New report reviews major education initiatives of the past seven years

RALEIGH (December 12, 2017) – North Carolina was once viewed as a shining example of progressive education policy in the South, with state leaders developing bipartisan support for public schools, and implementing popular, effective programs. Over the past seven years, however, the state has lost its reputation for educational excellence due to a number of controversial, partisan measures, rapidly expanding school choice, cutting school resources, and eliminating job protections for teachers.

These poorly-executed efforts have failed to deliver positive results for North Carolina’s students, according to a new report from the North Carolina Justice Center. In turn, performance in our schools has suffered, particularly for children of color and those from families with low incomes.

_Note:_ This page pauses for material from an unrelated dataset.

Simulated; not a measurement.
{"material": "amorphous SiO₂/largely crystalline HfO₂ with an oxide layer of 75% W and 25% Y", "family": "dipole layers between amorphous silica and largely crystalline hafnia", "design": {"dopant": "Y", "codopant": "W", "share": 75}, "added_cations_1e14_per_cm2": {"W": 5.44, "Y": 1.81}, "method": "Learned potentials made this structure. NEP89 quenched the two films, and PET-MAD relaxed them, and then, with every mass set to 25 u, melted the middle of the stack at 5000 K, held it at 3200 K for 4.5 ps, cooled it to 1400 K in 9 ps and then to 100 K, and relaxed it. r²SCAN at 500 eV (PAW, Γ point, dipole correction) then relaxed it for up to 12 steps, towards 0.12 eV/Å. Atoms tagged 0 stayed where the potentials put them, and those tagged 2 moved as one body. The undoped stacks' and crystalline oxides' values were calculated beforehand in the DFT code, with the same PAW files. A threshold shift is the vacuum step of a blank, which is the same stack with a layer of HfO₂, less this stack's.", "check_against_measurements": "This method missed its check: for six elements, differences between mean shifts were 0.32 V off, where 0.25 was allowed and predicting no change gives 0.44. That supports a large change's direction, and not its size. The other quantities are unchecked. No measured shift was compared for W. Measured with Y alone, in other stacks: −0.14 V for 0.1 nm of its oxide, and −0.22 V for 0.7 nm (Zheng et al., IEEE Transactions on Electron Devices, 2022).", "limits": "There is no silicon channel, gate metal or fixed charge, and the layer was put at the interface by hand. The potentials have no explicit long-range electrostatics. PET-MAD's energies favour large dipoles more than r²SCAN's do, so it probably exaggerates differences between layers. The slab's free faces can set its gap. The melt's height is fixed by an assumed volume for each oxide, which the added thickness mostly repeats.", "note": "This is one small glass. Its step scatters from glass to glass by 0.6 to 1.2 V, depending on the layer, so only the mean of many is a prediction. A state's shares are as the DFT code divides it among the atoms, and another division would give other shares.", "zero_of_the_shifts": "The blank only adds HfO₂ to HfO₂, which should shift nothing, yet its vacuum step lies 0.26 ± 0.05 V from that of the stack with no layer, for an unknown cause. So the zero of these shifts is unsure by about that much, and those from the blank were mostly more negative than the measured ones. This layer's mean shift is negative from the blank and positive from the stack with no layer, so the calculation doesn't show which way it moves a threshold.", "threshold_shift_of_all_cells_V": {"mean": -0.235, "standard_error": 0.076, "cells": 127, "mean_from_the_stack_with_no_layer": 0.027}, "r2SCAN": {"vacuum_step_hafnia_less_silica_eV": -0.234, "slab_gap_eV": 2.929, "highest_filled_state_shares": {"O": 0.96, "Si": 0.0, "Hf": 0.04, "Y": 0.0, "W": 0.0}, "lowest_empty_state_shares": {"O": 0.39, "Si": 0.01, "Hf": 0.04, "Y": 0.01, "W": 0.56}, "threshold_shift_V": -1.135, "largest_force_left_eV_per_angstrom": 0.068, "dopants": {"W": {"effective_coordination_number": 4.48, "oxygen_bond_angstrom": 1.827, "share_of_its_oxygens_on_Si": 0.14, "share_of_its_oxygens_on_Hf": 0.61}, "Y": {"effective_coordination_number": 5.8, "oxygen_bond_angstrom": 2.28, "share_of_its_oxygens_on_Si": 0.08, "share_of_its_oxygens_on_Hf": 0.38}}, "Si_O_Si_bridges": 46, "oxygens_on_one_Si": 4, "O_O_bonds": 0}, "structure_from_the_learned_potentials": {"cell_angstrom": [10.5, 10.5, 30.0], "elements": "O O Si O O O O Si Si O O Si O O O Si O O Si Si Si O O Si O O O Si O O Si Si O O O O O Si Si O O O Si Si O O Si O O Si O O O O O O O O O Si O Si Si O O O O Si Si O O Si Hf O O O Hf Hf O O O Hf O Hf O Hf Hf O O Hf Hf O O O O Hf O O O O Hf Hf O Hf Hf O O O O O O O O O Hf Hf Hf Hf O O O O O Hf O O Hf O O O O Hf O O O Hf Hf O O O Hf O O O Y W O O O O O O O W O O Y O O W W O O O O O W O O O O O W", "tags": "10001011101011000110110111110011001110110101000100010101111001010000100011221212111121222222212221121212211211221112122212211111111212221122122111111111111111111111111111111", "positions_angstrom": [[0.992, 2.322, 12.414], [0.514, 7.755, 7.901], [7.578, 5.099, 5.939], [5.448, 2.96, 7.294], [1.558, 10.099, 12.9], [6.96, 9.418, 5.722], [0.673, 7.857, 11.746], [0.615, 3.584, 11.388], [3.1, 0.255, 9.477], [1.35, 4.02, 5.355], [1.87, 7.744, 14.175], [0.034, 3.964, 6.339], [1.933, 0.7, 10.542], [3.084, 1.667, 14.549], [3.249, 5.728, 5.585], [6.077, 6.374, 8.193], [7.47, 6.648, 5.366], [10.016, 6.318, 9.836], [1.01, 0.726, 11.872], [3.808, 7.034, 6.349], [7.928, 3.104, 11.036], [9.518, 3.612, 11.072], [5.039, 7.69, 5.521], [7.457, 8.289, 12.501], [1.716, 3.557, 10.139], [9.965, 0.398, 11.602], [7.684, 2.444, 9.558], [5.379, 4.809, 10.526], [6.71, 7.757, 7.626], [0.316, 5.029, 7.531], [7.864, 0.885, 9.075], [4.591, 9.291, 11.764], [4.504, 6.445, 7.723], [2.979, 3.756, 7.426], [7.862, 1.914, 12.148], [4.284, 10.008, 10.333], [8.5, 7.913, 11.293], [4.164, 3.02, 8.25], [9.83, 6.979, 11.336], [0.258, 0.346, 17.752], [4.05, 3.232, 5.102], [2.001, 6.035, 9.379], [5.555, 2.891, 5.687], [1.81, 8.485, 12.718], [9.461, 0.794, 8.533], [3.743, 1.508, 8.659], [9.966, 0.881, 7.004], [7.717, 10.479, 10.397], [0.534, 10.145, 6.691], [2.902, 4.169, 5.835], [2.411, 9.718, 8.431], [6.021, 6.099, 9.776], [6.595, 4.036, 5.175], [6.684, 4.157, 11.295], [0.008, 2.388, 6.727], [7.862, 9.835, 12.934], [8.348, 1.81, 15.417], [3.92, 5.243, 11.206], [1.353, 4.974, 11.947], [0.559, 6.25, 8.542], [9.084, 4.483, 5.774], [8.364, 0.396, 11.834], [1.488, 8.949, 7.345], [4.748, 3.701, 9.559], [8.576, 0.774, 6.194], [6.12, 1.372, 5.512], [6.996, 5.216, 7.475], [7.029, 0.372, 6.448], [2.39, 5.035, 10.612], [2.605, 8.134, 6.459], [6.599, 0.377, 8.073], [6.583, 7.89, 6.002], [3.568, 3.864, 20.702], [0.071, 1.879, 19.978], [6.368, 5.629, 24.889], [1.449, 0.381, 23.083], [9.386, 0.49, 20.787], [2.56, 9.128, 23.365], [9.212, 2.431, 17.569], [9.226, 3.879, 22.885], [6.361, 1.607, 17.63], [1.536, 5.76, 18.942], [1.454, 6.002, 16.794], [6.748, 2.018, 19.563], [3.926, 2.131, 24.854], [3.827, 0.494, 20.668], [10.474, 0.378, 24.471], [3.979, 0.382, 22.889], [9.175, 2.13, 24.845], [2.563, 2.131, 23.374], [7.81, 5.628, 23.362], [9.173, 5.634, 24.841], [6.37, 9.124, 24.89], [5.073, 5.409, 20.533], [1.117, 2.129, 24.898], [5.225, 0.375, 24.474], [3.977, 3.878, 22.89], [4.906, 2.505, 20.138], [5.483, 7.963, 19.805], [6.696, 3.876, 23.083], [1.304, 9.387, 18.678], [5.223, 7.376, 24.468], [7.693, 4.377, 14.137], [5.224, 3.877, 24.475], [7.812, 2.128, 23.367], [7.908, 5.918, 21.1], [2.664, 5.694, 21.164], [1.446, 3.879, 23.084], [8.198, 0.386, 19.177], [5.72, 0.151, 20.083], [9.224, 7.378, 22.878], [6.696, 0.377, 23.08], [1.753, 3.812, 19.6], [5.574, 6.366, 17.781], [7.131, 2.944, 16.556], [10.471, 3.879, 24.473], [8.581, 7.899, 16.922], [2.56, 5.63, 23.368], [1.116, 5.631, 24.892], [9.228, 0.382, 22.883], [0.047, 7.974, 17.64], [3.974, 7.376, 22.884], [6.369, 2.125, 24.894], [6.997, 9.259, 19.414], [7.94, 1.954, 21.216], [3.491, 4.833, 18.262], [9.28, 7.382, 20.792], [8.086, 9.135, 21.202], [1.375, 2.819, 17.118], [6.792, 8.879, 17.439], [2.717, 2.074, 21.301], [10.471, 7.378, 24.465], [3.074, 9.136, 21.275], [1.443, 7.379, 23.073], [3.926, 9.126, 24.84], [7.81, 9.127, 23.36], [6.663, 5.742, 19.415], [2.99, 10.424, 18.96], [6.694, 7.378, 23.072], [1.118, 9.125, 24.89], [3.868, 7.31, 20.769], [9.175, 9.129, 24.835], [3.924, 5.631, 24.845], [2.144, 8.921, 16.695], [1.457, 3.223, 14.915], [4.264, 5.252, 16.668], [5.742, 4.346, 16.186], [7.106, 3.92, 18.696], [10.286, 4.72, 14.758], [7.615, 7.275, 13.734], [8.95, 9.745, 16.053], [8.205, 6.14, 16.098], [0.401, 1.183, 15.1], [1.23, 7.547, 15.936], [10.057, 7.575, 15.24], [3.305, 8.351, 12.102], [4.53, 8.412, 17.446], [2.723, 7.542, 19.014], [3.836, 6.912, 16.019], [4.596, 0.778, 14.57], [0.308, 3.0, 18.528], [8.189, 7.419, 18.984], [0.389, 6.534, 20.272], [4.761, 0.005, 12.88], [0.041, 9.326, 20.266], [5.826, 1.948, 14.989], [9.654, 0.861, 16.288], [5.935, 8.401, 11.88], [10.219, 4.683, 18.47], [4.556, 10.02, 15.795], [9.502, 5.952, 12.55], [3.203, 4.37, 15.493], [8.784, 5.68, 14.322]]}, "structure_after_r2SCAN": {"cell_angstrom": [10.5, 10.5, 30.0], "elements": "O O Si O O O O Si Si O O Si O O O Si O O Si Si Si O O Si O O O Si O O Si Si O O O O O Si Si O O O Si Si O O Si O O Si O O O O O O O O O Si O Si Si O O O O Si Si O O Si Hf O O O Hf Hf O O O Hf O Hf O Hf Hf O O Hf Hf O O O O Hf O O O O Hf Hf O Hf Hf O O O O O O O O O Hf Hf Hf Hf O O O O O Hf O O Hf O O O O Hf O O O Hf Hf O O O Hf O O O Y W O O O O O O O W O O Y O O W W O O O O O W O O O O O W", "tags": "10001011101011000110110111110011001110110101000100010101111001010000100011221212111121222222212221121212211211221112122212211111111212221122122111111111111111111111111111111", "positions_angstrom": [[0.895, 2.35, 12.283], [0.514, 7.755, 7.901], [7.578, 5.099, 5.939], [5.448, 2.96, 7.294], [1.5, 10.115, 12.805], [6.96, 9.418, 5.722], [0.581, 7.921, 11.536], [0.56, 3.613, 11.278], [3.078, 0.271, 9.454], [1.35, 4.02, 5.355], [1.683, 7.735, 13.942], [0.034, 3.964, 6.339], [1.902, 0.732, 10.488], [2.927, 1.88, 14.11], [3.249, 5.728, 5.585], [6.077, 6.374, 8.193], [7.47, 6.648, 5.366], [9.952, 6.298, 9.764], [0.948, 0.753, 11.798], [3.808, 7.034, 6.349], [7.896, 3.125, 10.985], [9.47, 3.66, 10.97], [5.039, 7.69, 5.521], [7.367, 8.324, 12.377], [1.685, 3.608, 10.058], [9.915, 0.385, 11.525], [7.658, 2.461, 9.506], [5.349, 4.827, 10.526], [6.71, 7.757, 7.626], [0.316, 5.029, 7.531], [7.858, 0.9, 9.057], [4.523, 9.287, 11.663], [4.504, 6.445, 7.723], [2.979, 3.756, 7.426], [7.856, 1.944, 12.098], [4.282, 10.018, 10.242], [8.405, 7.954, 11.164], [4.164, 3.02, 8.25], [9.735, 7.027, 11.222], [-0.034, 0.624, 17.47], [4.05, 3.232, 5.102], [1.991, 6.081, 9.386], [5.555, 2.891, 5.687], [1.714, 8.514, 12.531], [9.461, 0.794, 8.533], [3.743, 1.508, 8.659], [9.966, 0.881, 7.004], [7.667, 10.502, 10.367], [0.534, 10.145, 6.691], [2.902, 4.169, 5.835], [2.411, 9.718, 8.431], [6.006, 6.105, 9.772], [6.595, 4.036, 5.175], [6.65, 4.158, 11.269], [0.008, 2.388, 6.727], [7.786, 9.844, 12.859], [8.082, 1.91, 15.065], [3.886, 5.254, 11.196], [1.303, 4.972, 11.91], [0.559, 6.25, 8.542], [9.084, 4.483, 5.774], [8.323, 0.418, 11.794], [1.488, 8.949, 7.345], [4.724, 3.725, 9.549], [8.576, 0.774, 6.194], [6.12, 1.372, 5.512], [6.996, 5.216, 7.475], [7.029, 0.372, 6.448], [2.364, 5.057, 10.602], [2.605, 8.134, 6.459], [6.599, 0.377, 8.073], [6.583, 7.89, 6.002], [3.326, 4.208, 20.268], [-0.233, 2.214, 19.636], [6.032, 6.002, 24.462], [1.113, 0.754, 22.656], [9.046, 0.832, 20.374], [2.224, 9.5, 22.938], [9.003, 2.752, 17.123], [8.89, 4.252, 22.457], [6.126, 2.007, 17.154], [1.248, 6.053, 18.712], [1.266, 6.209, 16.564], [6.456, 2.356, 19.097], [3.59, 2.504, 24.426], [3.539, 0.861, 20.244], [10.138, 0.75, 24.043], [3.643, 0.754, 22.462], [8.838, 2.503, 24.417], [2.227, 2.503, 22.946], [7.474, 6.001, 22.934], [8.837, 6.006, 24.413], [6.034, 9.496, 24.462], [4.82, 5.796, 20.191], [0.781, 2.502, 24.47], [4.889, 0.748, 24.047], [3.64, 4.25, 22.462], [4.63, 2.836, 19.716], [5.158, 8.349, 19.34], [6.359, 4.249, 22.655], [1.035, 9.664, 18.362], [4.887, 7.748, 24.04], [7.577, 4.423, 14.062], [4.888, 4.249, 24.048], [7.476, 2.5, 22.939], [7.615, 6.287, 20.72], [2.367, 6.05, 20.697], [1.11, 4.251, 22.656], [7.913, 0.727, 18.716], [5.404, 0.493, 19.553], [8.888, 7.75, 22.45], [6.36, 0.75, 22.652], [1.473, 4.104, 19.258], [5.34, 6.657, 17.414], [6.993, 3.304, 16.098], [10.135, 4.251, 24.045], [8.318, 8.095, 16.557], [2.224, 6.003, 22.94], [0.78, 6.004, 24.464], [8.892, 0.755, 22.455], [-0.217, 8.208, 17.305], [3.638, 7.749, 22.456], [6.033, 2.498, 24.466], [6.708, 9.612, 18.947], [7.608, 2.284, 20.778], [3.317, 5.078, 18.004], [8.972, 7.775, 20.402], [7.73, 9.512, 20.768], [1.212, 3.023, 16.843], [6.552, 9.132, 16.985], [2.446, 2.433, 20.882], [10.135, 7.751, 24.037], [2.751, 9.495, 20.841], [1.107, 7.752, 22.645], [3.59, 9.499, 24.412], [7.474, 9.5, 22.932], [6.413, 6.053, 19.056], [2.649, 10.796, 18.57], [6.358, 7.75, 22.645], [0.782, 9.498, 24.462], [3.599, 7.672, 20.367], [8.839, 9.502, 24.407], [3.588, 6.004, 24.417], [1.852, 9.173, 16.347], [1.34, 3.368, 14.667], [4.034, 5.513, 16.381], [5.513, 4.657, 15.835], [6.873, 4.258, 18.335], [10.156, 4.822, 14.635], [7.469, 7.312, 13.615], [8.826, 9.901, 15.699], [8.052, 6.192, 15.957], [0.195, 1.369, 14.788], [0.993, 7.717, 15.686], [9.821, 7.632, 14.929], [3.214, 8.363, 11.936], [4.26, 8.678, 17.1], [2.431, 7.86, 18.642], [3.564, 7.164, 15.715], [4.447, 1.025, 14.291], [0.055, 3.287, 18.168], [7.904, 7.742, 18.6], [0.065, 6.875, 19.95], [4.689, 0.002, 12.756], [-0.293, 9.641, 19.901], [5.647, 2.264, 14.523], [9.418, 1.064, 15.95], [5.854, 8.394, 11.761], [9.973, 4.972, 18.108], [4.354, 10.448, 15.668], [9.402, 6.011, 12.433], [2.992, 4.597, 15.217], [8.67, 5.764, 14.214]]}, "run_times": ["melt and quench of 2 cells with the learned potential PET-MAD, 64 runs (173 atoms): 2,105 to 6,368 s each on 4 vCPUs (AMD EPYC, Intel Xeon).", "r²SCAN relaxation, 128 runs (173 atoms): 142 to 796 s each on 16 vCPUs (AMD EPYC, Intel Xeon).", "HSE06 single point, 4 runs (173 atoms): 520 to 941 s each on 16 vCPUs (AMD EPYC, Intel Xeon)."]}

“The past seven years of education policy have been dominated by a series of not just bad policies, but bad policies that are incredibly poorly crafted,” said Kris Nordstrom, a policy analyst with the Justice Center’s Education & Law Project and author of the report. “Nearly all initiatives were moved through the legislature in a way to avoid debate and outside input from education stakeholders. The result has been stagnant student performance, and increased achievement gaps.”

The report reviews major education initiatives since 2010, all of which were based on questionable evidence and crafted haphazardly, ignoring best practices or lessons learned from other states. One commonality of nearly all of the initiatives, the report said, is that they were folded into omnibus budget bills, rather than moved through a deliberative committee process.

The policies included:

  • Class-size reduction (2011): This item seemed innocuous at the time but arguably helped set the stage for the ongoing controversy over this issue. Lawmakers invested approximately $60 million to decrease class sizes but never mandated that schools actually lower their class sizes.
  • Opportunity Scholarship Voucher (2013): The voucher program, which provided eligible students a voucher for tuition at a private school, suffered from multiple design flaws, including a lack of any meaningful accountability measures.
  • Virtual charter schools (2014): These online schools, operated in most instances by for-profit corporations, have been a dismal failure in every other state. Student performance in virtual charter schools has been consistently abysmal, and the model has been wrought with fraud.
  • Achievement School District (2016): Lawmakers looked to Tennessee to create an “achievement school district” (ASD), wherein schools in the bottom 5 percent on state accountability measures were removed from the control of their local school district and placed under the purview of the ASD. Tennessee’s ASD schools have fallen far short of their initial goal and has had “little to no effect” on student performance.

The impact of these poorly-crafted policies is borne by the students of North Carolina, the report said. The state’s Black and low-income students have fallen farther behind their white and higher-income classmates as the General Assembly has ignored the barriers blocking the progress of these students.

“It is time for a new approach,” Nordstrom said. “If North Carolina hopes to return to an education system that benefits children from all backgrounds, policymakers must re-dedicate themselves to open, transparent policy processes. All children deserve the opportunity to learn from great teachers in clean, adequately-supplied classrooms, and enter each school day healthy, free of hunger, and focused on learning. For our children’s sake and our own, these challenges must be met.”